One of the most important aspects of automation is the first step – choosing the solution best suited for an organisation’s COI programme. Organisations should bring up the following benefits when trying to convince others in the organisation about the need for an automated COI system.
Benefits of automation
- It is scalable to allow for changes in the business
- It offers a single repository for disclosures
- There is an electronic audit trail
- There are links to other compliance programme components (third-party management, training, policies)
- It allows users to effectively receive, track, mitigate, and manage actual or perceived COI
- It is separate from hotline or traditional ethics and compliance-related reporting mechanisms which may intimidate respondents or curtail reporting
- There can be multiple templates for different groups within an organisation – as certain types of conflicts may be more likely or present in specific areas
- It frees up valuable resources for other compliance programme elements and requirements
There are a variety of software solutions on the market but there needs to be a careful vetting of which ones most closely match a company’s compliance programme and COI processes. The COI process can be relatively straightforward if a company operates in one market or with a small employee base. However, organisations which have complex structures, operate globally, engage in different types of business, have complicated approval and disclosure requirements, or lack a central hub for their COI management process require customisation when automating their COI process. Companies should expect their tools to fit their programmes, not vice versa. Check to see if the automated COI programme has these elements and whether each fits your needs:
- Support for multiple languages in user interface and templates
- Unlimited survey or disclosure templates
- Customisation of survey or disclosure templates
- Accessible to internal and external users
- Allows respondents to update prior disclosure statements based on new circumstances
- Delegation or escalation of approval
- Configurable workflows for rules and approval levels
- Automated approval for disclosures where no potential COIs are indicated
- Configurable and easily adjustable to a company’s risk types, level and appetite
- Allows for inclusion of links to external documents (policies, examples or scenarios, code of conduct)

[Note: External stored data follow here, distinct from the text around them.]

amorphous Ga35Ge24Te41 / ML-r2SCAN with HSE06's shift (remark: a learned potential made the glass; this method failed a lab check) / estimated Tauc gap: 0.75 eV
NaLiY2F8 [Cmcm] / ML-r2SCAN / static dielectric constant ε_0: 8.4
Au2BiSnV2Al2Ba [P21/m] / ML-r2SCAN+rVV10 / G: 31.6 GPa
Ga2SiSe [Pna21], (120) face / ML-r2SCAN / E_vac − E_VBM: 5.09 eV
Np2Bi2Te4H2S [P21/c] / ML-r2SCAN / G: 18.3 GPa
amorphous zirconia–Al3Mg interface / ML-r2SCAN (remark: a learned potential made the glass; this method failed a lab check) / metal gate effective work function: 3.58 eV
Ga5Ti3Sr [C2/m] / ML-r2SCAN / estimated E_gap: 0.00 eV
Bi12SnO20 [I23], Ni on Bi's site / an ML model of the study of a defect (r2SCAN, against HSE06's band edges) (remark: further charges may be stable) / energy of formation of the defect with the Fermi energy at the gap centre, in the growth limit that favours it: 1.43 eV
V3NiCa2Ge4 [P-4m2] / ML-r2SCAN / estimated E_gap: 0.00 eV
antimony (0001) in contact with lithium tantalate (10−10) / ML-r2SCAN+rVV10 (remark: this method failed a lab check) / work of separation W_sep: 0.29 J/m²
Bi4Pt3 [R-3m], (01-12) face / ML-r2SCAN / electron work function: 4.22 eV
GaAl2K3P2F4 [P21], temperature: 300 / ML-r2SCAN / average LTC at 300 K excluding isotope scattering, from r2SCAN Boltzmann transport calculations: 1.81 W m⁻¹ K⁻¹
NbWFe4 [P63mc], (10-11) surface / ML-PBEsol / E_surf: 3.47 J/m²
Mg4CuO5 [C2/m], (20-1) face / ML-r2SCAN+U / E_vac − E_VBM: 4.91 eV
Y3HoIn14Pt2 [C2/c] / ML-r2SCAN / free-carrier plasma frequency: 3.69 eV
AuMg12 [I4/mmm] / ML-r2SCAN / enthalpy of formation: -0.07 eV per atom
Lu3TeSeAu [Imm2] / ML-r2SCAN / estimated E_gap: 0.00 eV
In0.625Al0.375As0.875Sb0.125/gallium antimonide interface grown on GaSb(001) / ML-HSE06 with spin–orbit coupling (remark: this method failed a lab check) / conduction band step from In0.625Al0.375As0.875Sb0.125 to GaSb: 0.46 eV
N69Si31 glass (2.384 g/cm3) / ML-r2SCAN (remark: a learned potential made the glass) / low-frequency dielectric constant: 7.27
CaMg6Si15IrO40 [Ima2], at 300 K / ML-r2SCAN / k_L (no isotope scattering): 2.42 W m⁻¹ K⁻¹
nitrogen in nickel at 900 K / ML-r2SCAN / free energy of grain boundary segregation: -0.80 eV
MgGeS2 [P3m1], (11-20) face / ML-r2SCAN+rVV10 / E_vac − E_VBM: 5.32 eV
Dy16HfGe7Pd8O48 [I41/a] / ML-r2SCAN+U / G: 74 GPa
amorphous SiO2/HfO2 with an oxide layer of 75% Nd and 25% Ge / ML-r2SCAN (remark: a learned potential made the glass; this method failed a lab check; the HfO2 is largely crystalline) / V_t shift: -0.460 V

- Allows for variations in reviewer access by region or business focus
- Advanced and custom reporting capabilities
- Export of reports in a variety of formats
- Automated tracking and reminders
- Single sign-on and HR feed capabilities
It is important to ensure that employees and third parties understand that a potential or actual COI will not always result in prohibition, termination or other negative outcomes. To retain good employees and avoid restricting the use of qualified third parties or independent contractors, organisations will make efforts to mitigate conflicts of interest. In many situations, it may be as simple as removing an employee from the decision-making process for a single transaction or project. The ultimate goal is to get the potential conflicts reported, mitigated and resolved. This goal is much more easily achieved with an automated COI solution in place.